This article was originally published by The Mennonite

Addicted to the culture wars

New Voices: By and about young adults

If you’re hot-blooded like I am, it’s probably hard to avoid when you turn on the TV or surf the Internet. You know you’re too good for it and you know it’s not good for you, but you also know that it’s always there waiting for you, enticing you into its embrace of false satisfaction. I’ll admit it, and if you’re honest with yourself, I bet you will too: We’re all addicted to the culture wars these days.

If you don't know what these "culture wars" are that I’m referring to, or if you’re not sure if this applies to you, let's try this quiz
If you don’t know what these “culture wars” are that I’m referring to, or if you’re not sure if this applies to you, let’s try this quiz

1. Do you mostly watch or mostly scoff at Fox News? If you answered yes to either, you’re probably influenced by the culture wars.

2. Do you find yourself feeling emotionally invested in political Facebook posts and arguments, even if you’re not really all that close with—or haven’t even met—some of the people commenting? If you answered yes, you’re at least somewhat sucked into the culture wars.

3. If you’re really honest with yourself, do you know that you will always want to view Obamacare as a success or a failure, regardless of whether or not it seems to be succeeding or failing for the people around you? If you answered yes to this, you’re probably under the influence of the culture wars.

And if you answered, “I can admit that Obamacare might be a failure, but only because they should have gone with a single-payer approach in the first place” or, “I can admit that Obamacare might help a lot of people, but it’s my freedom that I’m worried about,” you don’t get to pat yourself on the back for this question. Change your yes to a YES! for the purposes of this quiz.

Even if you answered no to all these, chances are you can think of many people who wouldn’t. That’s what’s especially dangerous about the culture wars: We’re all under their influence—even if we’re not.
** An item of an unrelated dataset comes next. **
Calculated properties

| Compound | Symmetry | Theory | Result |
|---|---|---|---|
| orthorhombic barium vanadium trisulfide | Cmc2₁, #36 | a test of r2SCAN's magnetic order (no splitting calculated) | mean altermagnetic splitting in HSE06 0.000 eV |
| Mn₂PtAl₂ | C2/m, #12 | r2SCAN+rVV10 | largest atomic moment 3.35 μB; magnetisation 0.00 T; size of the spin polarisation at Fermi level 0.0 %; lead of parallel spins over the best other order -55 meV per magnetic atom |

To be clear, none of these reactions is anything other than human. We’ve surely been reacting to one another in these ways since Snorg battled Snarg over whether or not free use of his new-fangled fire would just enable the lazy cave people or just allow them a more equal opportunity to move into a bigger cave some day.

Or, if my reference to the possible existence of cave people is stoking anyone’s culture wars fire, just replace that with, “since Cain battled Abel over what sacrifice was most politically correct.” Or, if my inclusion of both is troubling to those who would prefer either, just battle it out on my Facebook wall or something.
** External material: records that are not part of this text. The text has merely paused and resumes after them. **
Calculated properties

Task: estimate the RPBE-D3//r2SCAN+rVV10 result for AlMe3-adsorbed Ge(110) slab with one H atom on each top Ge atom (undissociated, 0.74 molecules/nm²) (remark: not checked against measurements).
Answer: ΔE_ads relative to ½ Al2(CH3)6(g) -0.05 eV

Q: What does RPBE-D3//r2SCAN+rVV10 give for AlCl3 adsorbed on Si(111), with one CH3 on each top Si atom (coverage 0.87 per nm², intact) (remark: not checked against measurements)?
A: The adsorption energy E_ads, with ½ E(Al2Cl6) as the adsorbate reference is 0.07 eV.

Task: estimate the r2SCAN+rVV10 result for AlMe3 adsorbed on bare anatase TiO2(101) (coverage 0.86 per nm², intact) (remark: not checked against measurements).
Answer: ΔE_ads relative to ½ Al2(CH3)6(g) -1.09 eV

Q: What does vdW-DF2 give for AlMe2Cl on the clean (100) surface of nickel (undissociated, 1.04 molecules/nm²) (remark: the same calculation in r2SCAN+rVV10 missed its lab check; at best metastable, as a reacted form is lower in r2SCAN+rVV10)?
A: The adsorption energy with respect to 1/2 (AlMe2Cl)2(g) is -0.13 eV.

Task: estimate the r2SCAN+rVV10 result for AlMe3 adsorbed on bare α-quartz SiO2(0001), closed by siloxane bridges (undissociated, 0.70 molecules/nm²) (remark: not checked against measurements).
Answer: ΔE_ads relative to ½ Al2(CH3)6(g) -0.01 eV

Q: What does HSE06-D3(BJ) on r2SCAN+rVV10 geometries give for a single Xe atom interacting with a perfect free-standing graphene monolayer (remark: r2SCAN+rVV10 missed its lab check on the few such cases measured)?
A: The Ead at the equilibrium physisorption distance (negative means bound) is -0.196 eV.

Q: What does r2SCAN+rVV10 in VASP give for AlCl3 on the TiN(111) surface passivated by 1 ML of oxygen in the next nitrogen lattice sites, a third of it O-H groups and the rest bare O (undissociated, 1.08 molecules/nm²) (remark: not checked against measurements; an idealized termination)?
A: The adsorption energy E_ads, with ½ E(Al2Cl6) as the adsorbate reference is -1.85 eV.

Q: What does r2SCAN+rVV10 on rescaled rev-vdW-DF2 geometries give for surface-bound atomic nitrogen on ruthenium (0001) (1.7 N/nm², most stable site) (remark: the same calculation in rev-vdW-DF2 missed its lab check on pure metals)?
A: The energy of adsorption per nitrogen atom from NH3 gas with 3/2 H2 gas given off (negative for an exothermic process) is -0.33 eV.

Task: estimate the BEEF-vdW on rescaled rev-vdW-DF2 geometries result for surface-bound atomic chlorine on rhodium (100) (1.7 Cl/nm², most stable site) (remark: the same calculation in rev-vdW-DF2 missed its lab check on pure metals).
Answer: adsorption energy (Cl taken from gaseous HCl minus ½ H2, negative if exothermic) -1.25 eV

Q: What does RPBE on rescaled rev-vdW-DF2 geometries give for atomic P on the Ir(111) surface (1.7 P atoms/nm², most stable site) (remark: the same calculation in rev-vdW-DF2 missed its lab check on pure metals)?
A: The energy of adsorption per phosphorus atom from PH3 gas with 3/2 H2 gas given off (negative for an exothermic process) is -1.93 eV.

Q: What does rev-vdW-DF2 give for AlCl3 adsorbed on a bare ZrN(100) slab (undissociated, 0.73 molecules/nm²) (remark: the same calculation in r2SCAN+rVV10 missed its lab check)?
A: The adsorption energy E_ads, with ½ E(Al2Cl6) as the adsorbate reference is -2.60 eV.

Task: estimate the HSE06-D3//r2SCAN+rVV10 result for AlCl3 adsorbed on AlN(0001) with 3/4 ML F (three F per four top Al atoms) (undissociated, 1.00 molecules/nm²) (remark: not checked against measurements; partly dissociated, with a bond stretched by over 18%; the slab has an unscreened polarization field; at best metastable, as a reacted form is lower in r2SCAN+rVV10; a bond of the surface opens).
Answer: adsorption energy E_ads, with ½ E(Al2Cl6) as the adsorbate reference -3.23 eV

To get back to the point, there’s nothing wrong with convictions, differences of opinion and vigorous political debate. The problem with our time and society is that our ever-present news, news commentary and social media has turned up the volume on the temptations that come with having convictions, differences of opinion and debates.

Where we should be looking out for the common good and using debate and differing political views to get there, we’re now looking out for our political views and reflexively trying to shape reality to win debates on behalf of those views.

So what does all this mean for the church? Unfortunately, it seems to mean that it’s making it really hard to be the church. In fact, it may be undermining the very foundation of how we’re supposed to be the church.

In A Precarious Peace (Herald Press, 2006), Chris K. Huebner reminds us that Jesus invited us into a faith that is “disruptive” and “unsettling” to our own comforts and self-assurances. And while I’m sure we all know this superficially, I’m not sure how often we apply it to the church like Huebner does. If we did, we’d find that our greatest goals were to create spaces, Huebner writes, “where we can be honest with one another, where we can be vulnerable to one another and, in so doing, become open to the possibility of forgiveness.”

In a context like that, we’d know that our differing opinions weren’t something we cling to but gifts we give to and receive from one another to help us all maintain Christ’s disruption in our lives.

We’d recognize that our greatest allegiance isn’t to the culture wars but to Christ, who calls us to see one another’s differences as opportunities to remain constantly humble, open and unsettled.